Vietnam is sorting trash in four different ways and one type of trash is put under the eyes of up to six ministries.
Depending on the area and the source, the trash is divided into solid waste or sludge, or categorized based on its characteristics such as common or hazardous waste.
It could also be classified by its source (residential households, industrial parks or construction sites), and by areas (urban, rural or industrial areas).
The different ways of sorting trash have resulted in different regulations in management, said Nguyen Hoang Phuong, consultant at the Department of Legislation under the Ministry of Natural Resources and Environment.
For one type of domestic solid waste, the Ministry of Construction will be in charge, if it is discarded in urban areas, but the Ministry of Agriculture and Rural Development will make the call if the waste is generated in rural areas.
"There are currently six ministries directly involved in managing and instructing local authorities to handle waste in Vietnam, not to mention other ministries that are also playing different roles, just indirectly," Phuong said at a conference Monday.
This overlap in waste management has made the system as a whole highly inefficient, she said.
Vietnam still lacks clear rules on sorting and recycling trash.
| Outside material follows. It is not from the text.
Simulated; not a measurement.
{"formula": "ScZr2Ru4Ga", "space_group": "R-3m", "property": "orbital make-up of the electronic states", "method": {"name": "r²SCAN, with Löwdin's projections of the states", "program": "our DFT code", "known_error": "In our tests on 61 crystals, our DFT code and VASP agreed within 0.05 eV on a centre and 1 point on a share nine times in ten, but another choice of orbitals often changes a share by 10 to 60% of itself, and typically moves a centre by 0.1 eV, or by 0.3 for an early metal's d and 0.7 for a metal's p."}, "notes": ["Our DFT code projects the states on free atoms' orbitals, made orthogonal by Löwdin's method, and our own script averages over energy, so counts and shares are approximate.", "A shell's centre is the mean energy of the middle 80% of its filled states, over all its element's atoms, and its marks are the means around their 10% and 90% points. Its count includes its share of the bonds, so a formally empty shell has one too.", "Energies are from the Fermi level, and states are counted down to −12 eV, or −17 for Sc 3d, Zr 4d, Ga 4s and Ga 4p. A shell may have gaps between its marks, so its centre is a mean and needn't be a level. Weight in a distant band can pull a mark far out, and the centre too.", "Densities of states are of both spins, and are converged to about 5%, except beside narrow peaks and in dips. Those at the Fermi level are averaged over about 0.1 eV, so beside a steep edge they take in its tail.", "The rest of the states lies in shells that aren't named, such as most elements' outer s, or in no orbital, as between the atoms. Most metals' empty p shells aren't projected on, so their neighbours' counts and shares take in part of that weight.", "The d shell of Sc is wide enough to take in part of the neighbours' states, so its weight in the filled states and at the Fermi level can be too high."], "values": {"filled_shells": {"Sc 3d": {"electrons_per_atom": 1.8, "centre_eV": -2.09, "lower_mark_eV": -3.7, "upper_mark_eV": -0.7}, "Zr 4d": {"electrons_per_atom": 2.9, "centre_eV": -2.54, "lower_mark_eV": -4.3, "upper_mark_eV": -0.8}, "Ru 4d": {"electrons_per_atom": 7.5, "centre_eV": -2.08, "lower_mark_eV": -3.7, "upper_mark_eV": -0.7}, "Ga 4s": {"electrons_per_atom": 1.1, "centre_eV": -7.06, "lower_mark_eV": -8.0, "upper_mark_eV": -2.0}, "Ga 4p": {"electrons_per_atom": 2.2, "centre_eV": -3.3, "lower_mark_eV": -4.7, "upper_mark_eV": -1.0}}, "states_at_the_fermi_level_per_eV_per_atom": 0.48, "mean_states_per_eV_per_atom_in_ranges_from_the_fermi_level": {"−1.5 to 0 eV": 1.16, "−0.3 to 0 eV": 0.42, "0 to 0.3 eV": 0.56, "0 to 1.5 eV": 0.27}, "shares_at_the_fermi_level_percent": {"Ru 4d": 46, "Zr 4d": 20, "Ga 4p": 7, "Sc 3d": 6, "Ga 4s": 1, "the rest": 19}, "states_at_the_fermi_level_per_eV_per_atom_of_its_element": {"Sc 3d": 0.22, "Zr 4d": 0.39, "Ru 4d": 0.44, "Ga 4s": 0.057, "Ga 4p": 0.26}}, "structure": {"cell": {"a": 4.509, "c": 21.853}, "sites": [["Sc", "3a", 0, 0, 0], ["Zr", "6c", 0, 0, 0.2458], ["Ru", "6c", 0, 0, 0.1247], ["Ru", "6c", 0, 0, 0.3771], ["Ga", "3b", 0, 0, 0.5]], "relaxed_in": "r²SCAN", "starting_structure": "a calculated one from the Alexandria database"}, "ground_state": {"method": "r²SCAN", "program": "our DFT code", "energy_above_hull_meV_per_atom": 3, "magnetic_order": "none"}, "notes_on_the_results": {"notes": ["Within 1.5 eV of the Fermi level the density of states, per eV and atom and averaged over about 0.1 eV, is highest (1.80) at −1.05 eV. Within 1.5 eV of the Fermi level it is lowest (0.029) at +0.90 eV."]}, "run_times": {"this_property": ["Our DFT code, r²SCAN single point with density of states (8 atoms, 9×9×9 k-mesh, 17×17×17 k-mesh for the density of states): 19 s on 16 vCPUs (AMD EPYC)."]}}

The country produces 25.5 million tons of waste per year, of which 75 percent is buried. Several burial sites in major cities like Hanoi, Ho Chi Minh City and Da Nang are overloaded and negatively affecting citizens' lives.
Hanoi and HCMC, in particular, each spend VND1.2-1.5 trillion ($52-65 million) a year, or around 3.5 percent of their budget, on collecting and treating waste.
At a conference last month, Nguyen Thuong Hien, head of the Vietnam Environment Administration's waste management department, had said that there was no solid waste treatment model in the country that met all technical, economic, social, and environmental requirements.
The overlap in garbage management has also led to inconsistencies in imposing sanctions.
As regulated by the healthcare sector, an individual will be fined VND200,000-500,000 ($8.62-21.56) for littering in the public, but the rules set by the environment ministry say the fines could range between VND3 million and VND7 million.
As one solution, experts at the conference suggested Vietnam applies the Extended Producer Responsibility (EPR) model, which makes producers responsible for their products until they become trash and is collected and recycled.
This policy will boost the garbage collection and recycling rate, reduce the amount of trash buried as well as the burden on the state budget for handling solid waste.
The EPR has in fact been included in the Law on Environmental Protection in 2005 and once again in 2014, but it has not been effective because of a lack of specific implementation guidelines.
Phan Tuan Hung, head of the legislation department under the environment ministry, said completing the EPR policy was essential for efficient management of solid waste and effective fight against plastic waste.